**Required work:**
Within the data that follows, set down exactly the lines from the one containing "According to DFT-r2SCAN, Na8Li6Fe2O9" through the one containing "When Rb₂Mo₉S₁₁ (space", both ends included.
* * * * * * * * *
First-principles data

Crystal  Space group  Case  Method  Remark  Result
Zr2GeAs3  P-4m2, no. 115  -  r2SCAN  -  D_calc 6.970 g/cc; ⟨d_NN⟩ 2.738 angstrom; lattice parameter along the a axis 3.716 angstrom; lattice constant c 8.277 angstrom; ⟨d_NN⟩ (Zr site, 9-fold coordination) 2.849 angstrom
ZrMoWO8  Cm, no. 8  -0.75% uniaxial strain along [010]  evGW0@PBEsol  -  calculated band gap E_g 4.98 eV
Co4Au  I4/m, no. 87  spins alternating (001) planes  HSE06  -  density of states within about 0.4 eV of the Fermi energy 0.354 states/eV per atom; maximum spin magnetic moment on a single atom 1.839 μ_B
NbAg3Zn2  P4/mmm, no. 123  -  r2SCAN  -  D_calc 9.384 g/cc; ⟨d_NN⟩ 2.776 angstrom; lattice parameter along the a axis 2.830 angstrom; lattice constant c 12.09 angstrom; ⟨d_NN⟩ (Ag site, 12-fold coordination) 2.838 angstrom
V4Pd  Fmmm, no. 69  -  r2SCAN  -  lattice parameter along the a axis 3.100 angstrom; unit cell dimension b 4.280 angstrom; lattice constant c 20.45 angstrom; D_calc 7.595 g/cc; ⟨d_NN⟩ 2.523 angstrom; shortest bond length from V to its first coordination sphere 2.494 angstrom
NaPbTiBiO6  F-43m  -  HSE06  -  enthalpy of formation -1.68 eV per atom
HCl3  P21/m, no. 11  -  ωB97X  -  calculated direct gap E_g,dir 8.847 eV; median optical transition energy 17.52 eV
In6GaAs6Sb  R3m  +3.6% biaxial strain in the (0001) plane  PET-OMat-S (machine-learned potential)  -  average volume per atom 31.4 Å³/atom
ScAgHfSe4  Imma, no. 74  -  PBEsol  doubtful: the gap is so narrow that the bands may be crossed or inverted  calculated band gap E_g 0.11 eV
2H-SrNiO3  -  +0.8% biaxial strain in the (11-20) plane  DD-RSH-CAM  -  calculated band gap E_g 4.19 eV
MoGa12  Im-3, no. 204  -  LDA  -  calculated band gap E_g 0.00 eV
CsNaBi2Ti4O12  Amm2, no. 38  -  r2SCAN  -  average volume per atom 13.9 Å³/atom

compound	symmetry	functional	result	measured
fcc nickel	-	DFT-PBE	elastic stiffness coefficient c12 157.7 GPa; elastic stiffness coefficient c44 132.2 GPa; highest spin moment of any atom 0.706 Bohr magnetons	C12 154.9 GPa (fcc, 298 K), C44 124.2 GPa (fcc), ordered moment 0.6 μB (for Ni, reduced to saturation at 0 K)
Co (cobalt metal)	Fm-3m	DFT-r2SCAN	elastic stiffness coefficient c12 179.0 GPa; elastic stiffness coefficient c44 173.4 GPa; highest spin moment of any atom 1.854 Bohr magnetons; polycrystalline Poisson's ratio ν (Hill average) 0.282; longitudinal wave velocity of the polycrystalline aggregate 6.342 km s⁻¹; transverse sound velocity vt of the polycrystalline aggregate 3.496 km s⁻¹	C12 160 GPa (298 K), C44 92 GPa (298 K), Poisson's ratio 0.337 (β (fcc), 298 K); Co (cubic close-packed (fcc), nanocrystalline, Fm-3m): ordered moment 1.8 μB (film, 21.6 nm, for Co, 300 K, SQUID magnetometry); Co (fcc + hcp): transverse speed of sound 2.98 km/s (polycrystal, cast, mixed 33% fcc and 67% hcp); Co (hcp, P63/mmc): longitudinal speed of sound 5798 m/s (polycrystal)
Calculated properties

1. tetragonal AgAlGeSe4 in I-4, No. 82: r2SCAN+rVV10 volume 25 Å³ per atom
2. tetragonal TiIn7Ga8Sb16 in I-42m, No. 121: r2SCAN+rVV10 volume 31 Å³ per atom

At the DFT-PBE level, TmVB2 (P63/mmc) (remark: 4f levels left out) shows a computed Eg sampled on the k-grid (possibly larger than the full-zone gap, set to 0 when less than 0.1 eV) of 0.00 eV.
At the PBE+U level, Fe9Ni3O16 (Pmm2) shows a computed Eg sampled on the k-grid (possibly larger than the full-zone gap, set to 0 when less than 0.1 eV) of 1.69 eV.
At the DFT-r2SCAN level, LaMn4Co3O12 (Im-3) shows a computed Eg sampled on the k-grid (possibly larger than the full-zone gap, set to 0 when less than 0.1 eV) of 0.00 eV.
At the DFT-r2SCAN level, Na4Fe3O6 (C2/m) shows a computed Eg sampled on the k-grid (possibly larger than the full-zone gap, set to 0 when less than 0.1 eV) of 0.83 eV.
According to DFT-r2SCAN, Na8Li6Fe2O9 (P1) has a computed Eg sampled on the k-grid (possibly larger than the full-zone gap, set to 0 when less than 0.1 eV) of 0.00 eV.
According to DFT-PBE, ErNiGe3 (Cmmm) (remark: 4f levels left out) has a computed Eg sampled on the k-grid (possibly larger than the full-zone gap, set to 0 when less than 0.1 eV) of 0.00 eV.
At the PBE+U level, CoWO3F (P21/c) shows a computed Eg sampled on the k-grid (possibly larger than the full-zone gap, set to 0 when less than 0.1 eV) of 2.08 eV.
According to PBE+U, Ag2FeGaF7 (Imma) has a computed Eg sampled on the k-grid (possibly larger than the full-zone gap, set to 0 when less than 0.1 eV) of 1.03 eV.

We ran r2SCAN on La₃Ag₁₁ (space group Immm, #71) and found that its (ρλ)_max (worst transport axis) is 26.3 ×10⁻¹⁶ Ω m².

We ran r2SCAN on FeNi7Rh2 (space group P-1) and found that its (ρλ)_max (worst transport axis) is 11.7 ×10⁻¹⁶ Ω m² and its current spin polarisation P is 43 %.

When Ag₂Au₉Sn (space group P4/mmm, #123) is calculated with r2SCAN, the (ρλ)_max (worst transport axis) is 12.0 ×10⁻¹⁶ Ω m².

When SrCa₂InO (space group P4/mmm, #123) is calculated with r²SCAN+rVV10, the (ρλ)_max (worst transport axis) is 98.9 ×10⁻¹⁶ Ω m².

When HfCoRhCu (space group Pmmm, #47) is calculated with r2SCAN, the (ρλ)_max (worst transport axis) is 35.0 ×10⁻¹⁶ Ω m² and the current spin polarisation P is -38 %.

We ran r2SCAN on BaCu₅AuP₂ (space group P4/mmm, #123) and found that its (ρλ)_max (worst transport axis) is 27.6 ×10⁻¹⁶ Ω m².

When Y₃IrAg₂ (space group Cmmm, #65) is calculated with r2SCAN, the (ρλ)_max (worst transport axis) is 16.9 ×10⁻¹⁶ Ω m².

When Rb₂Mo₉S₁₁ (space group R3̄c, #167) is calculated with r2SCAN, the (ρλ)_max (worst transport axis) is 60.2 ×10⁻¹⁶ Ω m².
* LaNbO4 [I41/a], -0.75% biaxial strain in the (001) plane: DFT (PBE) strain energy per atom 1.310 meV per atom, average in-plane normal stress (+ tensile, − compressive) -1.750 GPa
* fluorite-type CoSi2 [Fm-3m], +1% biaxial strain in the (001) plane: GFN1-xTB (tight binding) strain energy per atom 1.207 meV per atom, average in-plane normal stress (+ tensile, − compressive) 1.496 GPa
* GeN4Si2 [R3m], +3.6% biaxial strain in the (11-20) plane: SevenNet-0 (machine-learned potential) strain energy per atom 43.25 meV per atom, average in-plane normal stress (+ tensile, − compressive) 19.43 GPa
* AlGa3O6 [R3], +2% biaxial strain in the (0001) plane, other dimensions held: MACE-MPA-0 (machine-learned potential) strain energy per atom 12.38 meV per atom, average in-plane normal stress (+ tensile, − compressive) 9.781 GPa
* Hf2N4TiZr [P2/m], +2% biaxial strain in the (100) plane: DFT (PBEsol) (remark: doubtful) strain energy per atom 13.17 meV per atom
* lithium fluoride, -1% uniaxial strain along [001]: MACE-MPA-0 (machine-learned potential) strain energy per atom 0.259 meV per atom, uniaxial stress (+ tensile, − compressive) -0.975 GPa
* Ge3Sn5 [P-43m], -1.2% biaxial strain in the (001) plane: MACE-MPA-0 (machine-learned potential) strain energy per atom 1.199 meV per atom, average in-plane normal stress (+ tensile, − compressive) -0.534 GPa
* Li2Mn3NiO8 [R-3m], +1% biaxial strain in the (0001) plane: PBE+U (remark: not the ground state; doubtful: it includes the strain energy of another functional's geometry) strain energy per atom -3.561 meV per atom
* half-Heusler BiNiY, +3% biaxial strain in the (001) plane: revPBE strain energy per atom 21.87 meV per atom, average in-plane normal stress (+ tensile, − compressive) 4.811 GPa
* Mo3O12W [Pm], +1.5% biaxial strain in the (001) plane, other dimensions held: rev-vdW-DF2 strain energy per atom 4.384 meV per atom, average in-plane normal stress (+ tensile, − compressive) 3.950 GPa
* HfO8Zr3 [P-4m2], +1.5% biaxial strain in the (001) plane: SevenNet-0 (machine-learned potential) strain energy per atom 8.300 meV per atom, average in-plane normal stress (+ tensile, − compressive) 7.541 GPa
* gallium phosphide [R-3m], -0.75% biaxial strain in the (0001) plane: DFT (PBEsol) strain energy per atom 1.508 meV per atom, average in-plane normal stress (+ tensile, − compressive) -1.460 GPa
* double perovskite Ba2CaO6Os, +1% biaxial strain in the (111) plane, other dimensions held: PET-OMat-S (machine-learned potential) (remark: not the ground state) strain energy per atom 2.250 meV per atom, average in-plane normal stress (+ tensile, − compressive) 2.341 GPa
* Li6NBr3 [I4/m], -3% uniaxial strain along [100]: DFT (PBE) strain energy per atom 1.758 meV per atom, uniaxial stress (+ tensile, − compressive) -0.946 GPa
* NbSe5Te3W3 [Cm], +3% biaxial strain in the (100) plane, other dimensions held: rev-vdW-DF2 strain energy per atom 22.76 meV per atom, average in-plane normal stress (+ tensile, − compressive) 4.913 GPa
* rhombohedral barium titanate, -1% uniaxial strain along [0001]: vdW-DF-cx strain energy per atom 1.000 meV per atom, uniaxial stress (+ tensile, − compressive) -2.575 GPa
* * * * * * * * *
**Response for this exercise:**
According to DFT-r2SCAN, Na8Li6Fe2O9 (P1) has a computed Eg sampled on the k-grid (possibly larger than the full-zone gap, set to 0 when less than 0.1 eV) of 0.00 eV.
According to DFT-PBE, ErNiGe3 (Cmmm) (remark: 4f levels left out) has a computed Eg sampled on the k-grid (possibly larger than the full-zone gap, set to 0 when less than 0.1 eV) of 0.00 eV.
At the PBE+U level, CoWO3F (P21/c) shows a computed Eg sampled on the k-grid (possibly larger than the full-zone gap, set to 0 when less than 0.1 eV) of 2.08 eV.
According to PBE+U, Ag2FeGaF7 (Imma) has a computed Eg sampled on the k-grid (possibly larger than the full-zone gap, set to 0 when less than 0.1 eV) of 1.03 eV.

We ran r2SCAN on La₃Ag₁₁ (space group Immm, #71) and found that its (ρλ)_max (worst transport axis) is 26.3 ×10⁻¹⁶ Ω m².

We ran r2SCAN on FeNi7Rh2 (space group P-1) and found that its (ρλ)_max (worst transport axis) is 11.7 ×10⁻¹⁶ Ω m² and its current spin polarisation P is 43 %.

When Ag₂Au₉Sn (space group P4/mmm, #123) is calculated with r2SCAN, the (ρλ)_max (worst transport axis) is 12.0 ×10⁻¹⁶ Ω m².

When SrCa₂InO (space group P4/mmm, #123) is calculated with r²SCAN+rVV10, the (ρλ)_max (worst transport axis) is 98.9 ×10⁻¹⁶ Ω m².

When HfCoRhCu (space group Pmmm, #47) is calculated with r2SCAN, the (ρλ)_max (worst transport axis) is 35.0 ×10⁻¹⁶ Ω m² and the current spin polarisation P is -38 %.

We ran r2SCAN on BaCu₅AuP₂ (space group P4/mmm, #123) and found that its (ρλ)_max (worst transport axis) is 27.6 ×10⁻¹⁶ Ω m².

When Y₃IrAg₂ (space group Cmmm, #65) is calculated with r2SCAN, the (ρλ)_max (worst transport axis) is 16.9 ×10⁻¹⁶ Ω m².

When Rb₂Mo₉S₁₁ (space group R3̄c, #167) is calculated with r2SCAN, the (ρλ)_max (worst transport axis) is 60.2 ×10⁻¹⁶ Ω m².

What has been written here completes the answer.